> [Task to carry out] Set down exactly the lines below between the line holding "functional: PBEsol+D3(BJ)" and the line holding "heat of formation: -0.29 eV/atom", inclusive; no other line belongs in the answer.
#### Records supplied ####
Sn2GeSi2C [Cm, monoclinic]
functional: DFT-PBEsol
heat of formation: 0.42 eV/atom

BiNa2Cs [P-3m1, trigonal]
functional: hybrid DFT (HSE06)
heat of formation: -0.44 eV/atom

WReS4 [Pmmn], sheet, 1 layer
functional: PET-OMat-S (machine-learned potential)
remark: doubtful: it includes the strain energy of another functional's geometry
heat of formation: -0.59 eV/atom

BiRuO4 [P2_1/c, monoclinic]
functional: hybrid DFT (HSE06)
remark: doubtful: it includes the strain energy of another functional's geometry
heat of formation: -0.85 eV/atom

Al2Ga2S2Te3Se [P1, triclinic]
functional: PET-OMAD-S (machine-learned potential)
heat of formation: -0.54 eV/atom

SnTiZr2S2Se6 [P1, triclinic]
functional: optPBE-vdW
remark: doubtful: it includes the strain energy of another functional's geometry
heat of formation: -1.09 eV/atom

Ni4Ru4WMo [Amm2, orthorhombic]
functional: MS2
remark: doubtful: it includes the strain energy of another functional's geometry
heat of formation: 0.18 eV/atom

Sb4AsPTeS3 [Cm, monoclinic]
functional: r2SCAN+D3(BJ)
heat of formation: -0.18 eV/atom

AlGaNb2O8 [Cm]
functional: DFT (r2SCAN)
heat of formation: -2.88 eV/atom

PdRb2SSe [Cmc2_1, orthorhombic]
functional: MS-PBEl
remark: doubtful: it includes the strain energy of another functional's geometry
heat of formation: -0.88 eV/atom

Zn5Hf4Sc [P4/mmm, tetragonal]
functional: DFT-PBEsol
heat of formation: -0.25 eV/atom

SnSi2Se6 [C2/c, monoclinic]
functional: PBEsol+D3(BJ)
remark: doubtful: it includes the strain energy of another functional's geometry
heat of formation: -0.24 eV/atom

Y4Mg5Ca [P4/mmm, tetragonal]
functional: DFT-PBEsol
heat of formation: -0.10 eV/atom

Al3Ga2Sb4P [Cm, monoclinic]
functional: DFT (r2SCAN)
heat of formation: -0.29 eV/atom

CrB-type GaSc
functional: DFT (r2SCAN)
heat of formation: -0.70 eV/atom

CuHfSc [P4/nmm, tetragonal]
functional: hybrid DFT (HSE06)
remark: doubtful: it includes the strain energy of another functional's geometry
heat of formation: -0.12 eV/atom

InBiSe2 [R3m]
functional: DFT-PBEsol
heat of formation: -0.34 eV/atom

Fe2PtAu [P4/mmm]
functional: DFT (LDA)
remark: doubtful: it includes the strain energy of another functional's geometry
heat of formation: 0.02 eV/atom

Ni5S5O3 [Cm, monoclinic]
functional: hybrid DFT (HSE06)
remark: doubtful: it includes the strain energy of another functional's geometry
heat of formation: -0.32 eV/atom

Ni2SnSe3 [P-3m1, trigonal]
functional: DFT (LDA)
remark: doubtful: it includes the strain energy of another functional's geometry
heat of formation: -0.25 eV/atom

Cd3STe2 [Imm2]
functional: DFT (LDA)
remark: doubtful: it includes the strain energy of another functional's geometry
heat of formation: -0.43 eV/atom

InAuPdLa [R3m, rhombohedral]
functional: PET-MAD-S 1.6 (machine-learned potential)
heat of formation: -0.80 eV/atom

Cu4Pd5 [I4/mmm, tetragonal]
functional: PET-OMat-S (machine-learned potential)
heat of formation: -0.09 eV/atom

KRbC2O2 [Cmcm, orthorhombic]
functional: WC
remark: doubtful: it includes the strain energy of another functional's geometry
heat of formation: -0.82 eV/atom

HfPd3Co3Ge4 [Pm, monoclinic]
functional: hybrid DFT (HSE06)
heat of formation: -0.28 eV/atom

Y3PdAg2 [P4/mmm]
functional: hybrid DFT (HSE06)
remark: doubtful: it includes the strain energy of another functional's geometry
heat of formation: -0.57 eV/atom

CaYSe2 [P4/mmm]
functional: DFT (LDA)
remark: doubtful: it includes the strain energy of another functional's geometry
heat of formation: -2.00 eV/atom

Ag2SrGeSi [I4mm, tetragonal]
functional: hybrid DFT (HSE06)
remark: doubtful: it includes the strain energy of another functional's geometry
heat of formation: -0.30 eV/atom

HgAg2GeSe2Te2 [Fmm2, orthorhombic]
functional: PET-OMAD-S (machine-learned potential)
heat of formation: -0.10 eV/atom

Ga3In5Se5S3 [P3m1, trigonal]
functional: BEEF-vdW
heat of formation: -0.55 eV/atom

Hf4ZrC5 [I4/m]
functional: SG4
remark: doubtful: it includes the strain energy of another functional's geometry
heat of formation: -1.00 eV/atom

VW2GeSi5 [Fmm2]
functional: hybrid DFT (HSE06)
remark: doubtful: it includes the strain energy of another functional's geometry
heat of formation: -0.33 eV/atom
DFT results

* ScIn₂AlO₆ (R3), lead dopant on a scandium site, 1/4 substitution: r2SCAN meta-GGA theoretical widest gap in the density of states around E_F 1.612 eV, theoretical energy gap between occupied and unoccupied states 0.087 eV
* scandium tantalate (ScTaO₄) (Cmmm), neutral vacant oxygen site (next to 1 Sc and 2 Ta), 24 atoms per supercell: HSE03 theoretical widest gap in the density of states around E_F 2.889 eV, theoretical energy gap between occupied and unoccupied states 0.686 eV
* Al2Se2ClBr (Pmm2), neutral Li interstitial, under -1.2% of biaxial strain in the (001) plane (on the ordered crystal's own axes), 24-atom cell: DFT (PBE) theoretical widest gap in the density of states around E_F 0.941 eV, theoretical energy gap between occupied and unoccupied states 0.000 eV
* HfZrN₂Cl₂, sheet: HSE06@PBE theoretical widest gap in the density of states around E_F 3.351 eV, theoretical energy gap between occupied and unoccupied states 3.351 eV
* Mo₂STe₃ (P3m1): HSE06 hybrid DFT theoretical widest gap in the density of states around E_F 0.700 eV, theoretical energy gap between occupied and unoccupied states 0.700 eV
* kesterite-type copper zinc tin sulfide, neutral vacant copper site (site 2 of 2), 32 atoms per supercell: AM05 theoretical widest gap in the density of states around E_F 0.481 eV, theoretical energy gap between occupied and unoccupied states 0.000 eV
* Sc₂Ge₂S₅, bromine dopant on a sulfur site (next to 3 Sc) in a sheet, 1/20 substitution: DFT (PBEsol) (remark: doubtful: the moment doesn't fit the electron count, so bands are partly filled on this k-mesh) theoretical widest gap in the density of states around E_F 0.747 eV, theoretical energy gap between occupied and unoccupied states 0.000 eV
* Al₇As₄Sb₃ (R3m), neutral arsenic on the antimony site (site 3 of 3), 42 atoms per supercell: PBE+D3(BJ) theoretical widest gap in the density of states around E_F 0.696 eV, theoretical energy gap between occupied and unoccupied states 0.696 eV; vs experimental value: Al7As4Sb3 (alloy, F-43m): band gap 1.64 eV (film, photocurrent spectrum)
* β-GaAlO₃ (C2/m), neutral vacant gallium site, 30 atoms per supercell: DFT (PBE) theoretical widest gap in the density of states around E_F 3.264 eV, theoretical energy gap between occupied and unoccupied states 0.000 eV; vs experimental value: GaAlO3 (alloy, R-3c): band gap 6.45 eV (film, XPS energy-loss onset)
* 2H epsilon-gallium(II) selenide: PBE+D2 theoretical widest gap in the density of states around E_F 0.957 eV, theoretical energy gap between occupied and unoccupied states 0.957 eV; vs experimental value: band gap 2.03 eV (300 K, quoted from Bube 1960)
* CaPbTe2 (P4/mmm), neutral Pb-on-Ca antisite, 32-atom cell: HSE06 hybrid DFT (remark: doubtful) theoretical widest gap in the density of states around E_F 1.587 eV
* SnWO₅ (Pm), tantalum dopant on a tungsten site (site 1 of 2), 1/4 substitution: HSE06 hybrid DFT theoretical widest gap in the density of states around E_F 2.447 eV, theoretical energy gap between occupied and unoccupied states 0.000 eV, net spin magnetic moment per cell 0.999 μB, largest single-site spin moment (m_max) 0.172 μB
* InGaAl₂O₆ (R3): DFT (PBEsol) theoretical widest gap in the density of states around E_F 3.103 eV, theoretical energy gap between occupied and unoccupied states 3.103 eV
* WSSe, sheet: HSE06 hybrid DFT theoretical widest gap in the density of states around E_F 2.440 eV, theoretical energy gap between occupied and unoccupied states 2.440 eV
* Cd₃SeTe₂ (Cm), bismuth dopant on a selenium site, 1/5 substitution: HSE06 hybrid DFT theoretical widest gap in the density of states around E_F 0.416 eV, theoretical energy gap between occupied and unoccupied states 0.248 eV, largest single-site spin moment (m_max) 0.250 μB
* BaSrO₂ (R-3m), yttrium dopant on a strontium site, 1/7 substitution: DFT-LDA theoretical widest gap in the density of states around E_F 2.211 eV, theoretical energy gap between occupied and unoccupied states 0.000 eV
* W2SSe3 (P3m1), neutral Se-on-W antisite (next to 6 Se), 24-atom cell: DFT-LDA theoretical widest gap in the density of states around E_F 0.272 eV, theoretical energy gap between occupied and unoccupied states 0.000 eV
* Ga₄P₃As (R-3m): PBEsol+D3(BJ) theoretical widest gap in the density of states around E_F 0.425 eV, theoretical energy gap between occupied and unoccupied states 0.425 eV; vs experimental value: GaP0.75As0.25 (alloy, F-43m): band gap 2.12 eV (300 K, indirect, single-crystal epitaxial film, optical measurement)
* NaCl-type cadmium(II) sulfide, neutral vacant sulfur site, 32 atoms per supercell: r2SCAN meta-GGA theoretical widest gap in the density of states around E_F 0.250 eV, theoretical energy gap between occupied and unoccupied states 0.000 eV; vs experimental value: undoped CdS (phase not stated): band gap 2.42 eV (direct, bulk)
* SnGe4STe4 (Cm): rev-vdW-DF2 (remark: doubtful: the k-points may have missed a band edge, or a crossing of bands) theoretical widest gap in the density of states around E_F 0.539 eV, theoretical energy gap between occupied and unoccupied states 0.539 eV
* HfZrGe2O8 (I-4), neutral Ge vacancy (site 1 of 2), 24-atom cell: HSE06@PBE theoretical widest gap in the density of states around E_F 3.360 eV, theoretical energy gap between occupied and unoccupied states 1.988 eV, net spin magnetic moment per cell 4 μB, largest single-site spin moment (m_max) 0.430 μB
* Na4SiGeO6 (Cm), neutral Na vacancy (site 2 of 4), 24-atom cell: DFT-LDA theoretical widest gap in the density of states around E_F 3.547 eV, theoretical energy gap between occupied and unoccupied states 0.000 eV
* zinc-blende cadmium selenide: DFT (PBE) theoretical widest gap in the density of states around E_F 0.480 eV, theoretical energy gap between occupied and unoccupied states 0.480 eV; vs experimental value: band gap 1.7 eV (zincblende, 300 K)
* Li₂Zn₂PAs (R3m), carbon dopant on a phosphorus site, +1.2% (0001) biaxial strain ({111} of the parent cubic lattice), 1 out of 4 replaced: r2SCAN meta-GGA theoretical widest gap in the density of states around E_F 0.819 eV, theoretical energy gap between occupied and unoccupied states 0.000 eV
####
> [Response to this task]
functional: PBEsol+D3(BJ)
remark: doubtful: it includes the strain energy of another functional's geometry
heat of formation: -0.24 eV/atom

Y4Mg5Ca [P4/mmm, tetragonal]
functional: DFT-PBEsol
heat of formation: -0.10 eV/atom

Al3Ga2Sb4P [Cm, monoclinic]
functional: DFT (r2SCAN)
heat of formation: -0.29 eV/atom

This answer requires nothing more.